Although she believed the abortion would solve her family’s immediate problems, “in my heart and soul, I knew it was wrong. The abortion I chose to have not only murdered my innocent baby, it damaged me physically, mentally, and spiritually.”
Because of harm done to her uterus during the abortion, Mrs. English had to have a hysterectomy. “No more children, ever,” she said. “I was 22.”
Years of guilt, depression, and drug use followed, as well as a divorce. “Depression and thoughts of suicide were frequent,” she said. She went back to school and studied music education and nursing, but after the obstetrics rotation, “I would go home at night . . . and sob uncontrollably. Never would I hold my own baby. I was unforgivable, but I knew I could ease the pain and shame. Again I turned to drugs.”
Healing came after a conversion experience in 1999, a 12-step program for sobriety, remarriage, and discovering Father Pavone’s Priests for Life website.

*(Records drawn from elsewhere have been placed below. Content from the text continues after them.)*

DFT results

At the r2SCAN ΔSCF on r2SCAN+rVV10 geometries level, a surface Co atom (bonded to 6 Si, and to O and Mo of the adsorbate; 0.5 Å below the adsorbate-free surface's top heavy atom; one of 2 alike) beside intact adsorbed MoO2Cl2 on uncovered (111) face of CoSi₂ with a terminal silicon–cobalt–silicon trilayer (coverage = 0.91/nm2) (remark: its lab check passed, but had no case like this; partly dissociated, with a bond stretched by over 18%) shows a Co 2p3/2 BE shift from the substrate signal of -0.06 eV, an initial-state Co 2p3/2 chemical shift referenced to the substrate signal of 0.17 eV and a Co 2p3/2 final-state shift vs. the substrate line of -0.23 eV.
According to rev-vdW-DF2 on r2SCAN+rVV10 geometries, Co adatom on a free-standing 1H-MoSe₂ monolayer with a V_Se2 column vacancy (top and bottom Se of the same column missing) (remark: not checked against measurements; assumes that the spin changes freely; leaving the opening costs more) has an energy barrier for passing through the monolayer from the landing site of 0.71 eV.
According to r2SCAN+rVV10//rev-vdW-DF2, the CCCC_ad → CCC_ad + Cad step on the Si-terminated IrSi(011) slab (bulk cell with b < a < c) (remark: the same calculation in rev-vdW-DF2 missed its lab check; the barrier may be too low, as DFT didn't follow the whole path) has an activation barrier relative to the adsorbed reactant of 1.90 eV.
According to hybrid DFT (HSE06), oxygen vacancy in 2:1:2 amorphous In-Ga-Zn oxide (In:Ga:Zn cation ratio) (mean across samples, EF at CBM, reservoir ½O₂) (remark: a learned potential made the glass; not checked against measurements) has a minimum formation energy among the sites for charge +2 of 1.73 eV and a minimum formation energy among the sites for charge 0 of 2.29 eV.
According to r2SCAN+rVV10, a free-standing (110) film of 8 cation layers cut from zinc blende (F-43m) GaN (bare slab, Miller indices for a 4.5 × 4.5 × 4.5 Å cell) (remark: not checked against measurements) has a surface stress component parallel to the 3.18 Å lattice vector (positive = tensile) of -1.00 N/m, an in-plane surface stress normal to the 3.18 Å lattice vector (positive = tensile) of -0.10 N/m and an unsigned shear surface stress along the cell's 3.18 Å side of 0.00 N/m.
According to ωB97M(2) with measured sublimation enthalpies, the reaction MoCl₄(g) + 4/3 NH₃(g) → Mo(s) + 2/3 N₂(g) + 4 HCl(g) (remark: the same calculation in ωB97M-V missed its lab check) has an enthalpy change of the reaction at 298 K of 0.32 eV.
According to DFT (r2SCAN), Pbcn HfO₂ with Si on 6.25% of the cation sublattice and 1.56% of the O sublattice vacant, uncompensated (fully relaxed, single Hf₃₀Si₂O₆₃ SQS) (remark: not checked against measurements) has a total energy relative to the ferroelectric orthorhombic phase (Pca21) of 19.3 meV per formula unit.
At the RPBE level, W (Im3̄m, No. 229) (uniaxial tension along [111] superimposed on a constant hydrostatic pressure of 4 GPa, other stress components relaxed, stress and strain relative to the hydrostatic state) (remark: not checked against measurements) shows an ideal tensile strength (first maximum of the true stress) of 40.4 GPa and an engineering strain at the peak of the tensile stress–strain curve of 25 %.
At the rev-vdW-DF2 level, TiHI₃/γ-TiAl(110) (Al-terminated) shows an adsorbate net charge from Bader charge analysis of -1.39 e, a work function change upon adsorption at one adsorbate per 1.37 nm² of 0.35 eV and a highest adsorbate normal-mode frequency (harmonic approximation) of 1342 cm-1.
At the r2SCAN-D4//PBE0-D3(BJ) level, the gas-phase reaction La(dmap)3 → La(dmap)2 + dmap (dmap: 1-dimethylamino-2-propoxo) (remark: not checked against measurements; the functionals disagree widely) shows a bond dissociation enthalpy at 298 K of 469.8 kJ/mol.
At the DFT (r2SCAN) level, an O atom (bonded to 1 In, 1 Ga and 2 Zn at 1.86 to 2.24 Å) in amorphous In-Ga-Zn oxide (In:Ga:Zn = 1:1:2) (defect-free, quenched sample 5) (remark: such values missed their lab check; a learned potential made the glass) shows an oxygen-17 quadrupolar coupling C_Q of 3.46 MHz and a quadrupolar asymmetry parameter ηQ of 0.79.
According to transition-state theory on HSE06-D3(BJ)//r2SCAN+rVV10 with a CCSD(T) cluster correction, the reaction Ge2H6(g) → Ge2H5* + H* (dissociative adsorption) at two bonded surface atoms (bare Si and bare Si) on otherwise H-covered Si(110) (1.25 nm² cell) (remark: r2SCAN+rVV10 missed its lab check on barriers) has a log rate (base 10, s⁻¹ per free site) with the gas at 1 Torr as the initial state, at 400 °C of 1.2, a log rate (base 10, s⁻¹ per free site) with the gas at 1 Torr as the initial state, at 600 °C of 1.3, a log rate (base 10, s⁻¹ per free site) with the gas at 1 Torr as the initial state, at 800 °C of 1.5, a log rate (base 10, s⁻¹ per free site) with the gas at 1 Torr as the initial state, at 1000 °C of 1.6, a log10[k(400 °C)/s⁻¹], starting from the adsorbed state of 8.9 and a log10[k(600 °C)/s⁻¹], starting from the adsorbed state of 9.8.
According to B2GP-PLYP-D3(BJ)//ωB97X-D3(BJ), the gas-phase dissociative ionization e⁻ + SnF2Cl2 → SnFCl2⁺ + F + 2 e⁻ (remark: not checked against measurements) has an Eth (thermochemical, 0 K) of 13.60 eV.
At the harmonic transition-state theory on optB88-vdW//rev-vdW-DF2 level, the reaction RhCl(PF₃)₂* + Zn* → Rh(PF₃)₂* + ZnCl* on the Rh(111) surface (remark: the same calculation in rev-vdW-DF2 missed its lab check on barriers; the saddle is only one stage's, and another may be higher; DFT didn't follow the whole path) shows a log10 of the site-normalized forward rate constant in s⁻¹ at unit coverages, 200 °C of 12.4, a log10 of the site-normalized forward rate constant in s⁻¹ at unit coverages, 300 °C of 12.4, a log10 of the site-normalized forward rate constant in s⁻¹ at unit coverages, 400 °C of 12.5 and a 300 °C reverse rate constant per site at unit coverages, log10(k/s⁻¹) of 12.3.
According to hybrid DFT (HSE06), an interstitial H atom near the interface of a Si₃N₄ layer on Si(001) (d = 4.3 Å from interface 2 into a-Si₃N₄, bonding: 1 N (q = +1), 1 Si (q = -1)) (remark: one site in one model; one charge is only metastable; this method missed its lab check) has a 0/-1 trap level above the valence band edge of amorphous Si₃N₄ of 0.84 eV and a (0/-1) charge transition level below the CBM of amorphous Si₃N₄ of 3.61 eV.
According to r2SCAN-D4//ωB97X-D3(BJ), the gas-phase dissociative ionization e⁻ + ZnCl2(C2H4) → ZnCl2 + C2H4⁺ + 2 e⁻ (remark: not checked against measurements) has an Eth (thermochemical, 0 K) of 10.54 eV.
At the ωB97M-V//ωB97X-D3(BJ) level, gaseous AlHMeCl (name: chlorohydrido(methyl)aluminium) shows a C 2p character of the orbital vacated on vertical ionization of 38 %, a Cl 3p character of the orbital vacated on vertical ionization of 26 %, a H 1s character of the orbital vacated on vertical ionization of 25 %, an Al 3p character of the orbital vacated on vertical ionization of 6 % and a √⟨r²⟩ of the orbital emptied upon vertical ionization of 2.0 Å.
At the r2SCAN on r2SCAN+rVV10 geometries level, reacted PH3 (split into PH2 (on Si and Ti) and H (on Si and Ti)) on TiSi₂(001) (Strukturbericht C54, clean surface) (coverage = 0.64/nm2) (remark: the thin slab distorts; the surface is metastable, as it has a lower form; other products may be lower) shows an electron work function (EWF) with adsorbate of 3.73 eV.
According to hybrid DFT (HSE06), O on As's site with added H near the interface of Al2O3 on As-terminated In0.5Ga0.5As(001) (distance from interface 1 4.4 Å, within In₀.₅Ga₀.₅As, upper (001) face ending in As and adjoining Al₂O₃) (remark: one site in one model; its depth differs with its charge; this method missed its lab check) has a +2/0 CTL relative to the In₀.₅Ga₀.₅As VBM of 0.26 eV.
At the RPBE//r2SCAN+rVV10 level, the etch step *RuO2F + *F → RuO2F2(g) (the Ru is an adatom, and takes F from the terrace) on Ru(0001) + 1.0 F nm⁻² (terrace) (1.01 nm² slab cell) (remark: not checked against measurements; a higher saddle may lie on the way) shows a kinetic barrier of 0.23 eV and an effective activation energy Ea,eff (largest uphill climb from any state to a later one, desorption included) of 3.24 eV.
At the r2SCAN on HSE06 geometries level, the complex formed by a C monovacancy and O replacing C (VC–OC) in 3C-SiC (3C polytype, charge +1, spin 1/2, about Cs symmetry, nucleus: Si with 2 C at 2.02 Å and 3 Si at 2.35 to 2.63 Å, 2.63 Å from the atom with the most spin) shows a ∫(ρ↑ − ρ↓) dV over the atom's Voronoi cell of 0.099 electrons.
At the HSE06 ΔSCF on r2SCAN+rVV10 geometries level, a Si atom (in C3H10NSi; bonded to N and 3 C) of reacted SiMe3(NHSiMe3) (split into C3H9Si (on O) and C3H10NSi (on Hf)) on pristine (1̄11) facet of m-HfO₂ (coverage = 0.76/nm2) (remark: its lab check passed, but had no case like this; other products may be lower) shows an EB(Si 2p3/2) (adsorbate-free surface E_vac = 0, calibrated to one experimental line) of 105.16 eV.
According to CCSD(T)//PBE0-D3(BJ), the gas-phase reaction HfCl3(acac) → HfCl2(acac) + Cl (acac: acetylacetonato) (remark: not checked against measurements) has a bond dissociation enthalpy at 298 K of 412.1 kJ/mol.
According to DFT (r2SCAN), antipolar orthorhombic (Pbca) HfO2 with Mg on 3.12% of the cation sites and compensating vacancies on 1.56% of the O sites (clamped to the polar phase's (111) plane at +2% biaxial strain, in its own lowest orientation, one quasi-random Hf31MgO63 cell) (remark: not checked against measurements) has a total energy difference with respect to the Pca2_1 ferroelectric film of 0.2 meV per formula unit.
According to r2SCAN-D4//ωB97X-D3(BJ), the gas-phase reaction MoCl5 + Si(OH)2(OSiH3)2 → Mo(OSi(OH)(OSiH3)2)Cl4 + HCl (second reactant: a molecular model of a geminal silanol; surface modeled: silica) (remark: not checked against measurements) has an enthalpy barrier at 298 K with respect to the free reactants on the doublet potential energy surface of -14.8 kJ/mol.
At the r2SCAN-D4//PBE0-D3(BJ) level, the gas-phase reaction ZnCl(OSiH3) → Zn(OSiH3) + Cl shows a bond dissociation enthalpy at 298 K of 431.3 kJ/mol.
At the DFT (PBEsol) level, randomly distributed O interstitials in Al3 Zr1 (I4/mmm, No. 139) (D0₂₃-type, 5.8 for every 100 host lattice sites) shows a DOS at EF of 0.31 states/(eV atom).
At the rev-vdW-DF2 level, solid Hf(C6H7N2)2(NMe2)2 (C6H7N2 has SMILES CN=c1cccc[n-]1) (molecular crystal, space group Fdd2, 2 formula units per primitive cell, hypothetical packing copied from the Ti analogue) shows a calculated density of 1.746 g/cm3, a shortest lattice parameter of 8.665 Å, a second largest of the lattice parameters a, b and c of 13.495 Å and a largest unit cell dimension of 31.297 Å.
According to DLPNO-CCSD(T)/CBS//B3LYP-D4 plus ωB97M-V/SMD solvation, the aqueous-phase reaction between H₂O₂ and Ge(OH)₄ forming H₂O and Ge(OH)₃(OOH) (in pure water, 1 M undissociated molecules, continuum solvation only) (remark: checked against only a few measurements) has a ΔG at 25 °C of 19.6 kJ/mol.
At the transition-state theory on r2SCAN on r2SCAN+rVV10 geometries level, one CH4 molecule in a-SiCN:H (21 at.% H, Si₄₆N₃₂C₂₆H₂₈) (remark: not checked against measurements; the glass is a bond-switching model; for the intact gas, which may also react with the glass; uncertain by an order of magnitude or more; a real film may be far more permeable) shows a base-10 logarithm of the dilute-gas permeability P in mol/(m s Pa) at 25 °C, median across 5 cells of -72.3, a base-10 logarithm of the dilute-gas permeability P in mol/(m s Pa) at 200 °C, median across 5 cells of -51.4 and a base-10 logarithm of the dilute-gas permeability P in mol/(m s Pa) at 400 °C, median across 5 cells of -40.8.
According to DFT (PBEsol), cleavage through a sheet of Pd on Co sites in the (0001) plane of Co (P63/mmc) (4.78 Pd per nm² or 1 per 4 primitive cells of the plane, neutral cell, cut between atomic planes 1.98 Å apart) has a max. atomic magnetic moment (rigid opening displacement δ = 0.25 Å) of 1.73 μB, a max. atomic magnetic moment (rigid opening displacement δ = 0.45 Å) of 1.76 μB, a max. atomic magnetic moment (rigid opening displacement δ = 0.52 Å) of 1.77 μB, a max. atomic magnetic moment (rigid opening displacement δ = 0.65 Å) of 1.78 μB, a max. atomic magnetic moment (rigid opening displacement δ = 0.9 Å) of 1.79 μB and a max. atomic magnetic moment (rigid opening displacement δ = 1.4 Å) of 1.79 μB.
At the a collision-limit estimate on CCSD(T)//PBE0-D3(BJ) level, the gas-phase reaction BH2F → BH2 + F (remark: not checked against measurements) shows a log10 of the upper limit to the high-pressure-limit rate constant (s⁻¹) at 200 °C of -60.7, a log10 of the upper limit to the high-pressure-limit rate constant (s⁻¹) at 300 °C of -47.1 and a log10 of the upper limit to the high-pressure-limit rate constant (s⁻¹) at 400 °C of -37.6.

“It is critically important for those who have been involved with abortion to have our regrets heard and acknowledged as the truth,” said Mrs. English. “Now each January I am committed to walking with my brothers and sisters who have come forward—the men holding signs that say “I regret my lost fatherhood.” We march with Father Frank. He leads us and gives us the courage to stand up and to be silent no more.”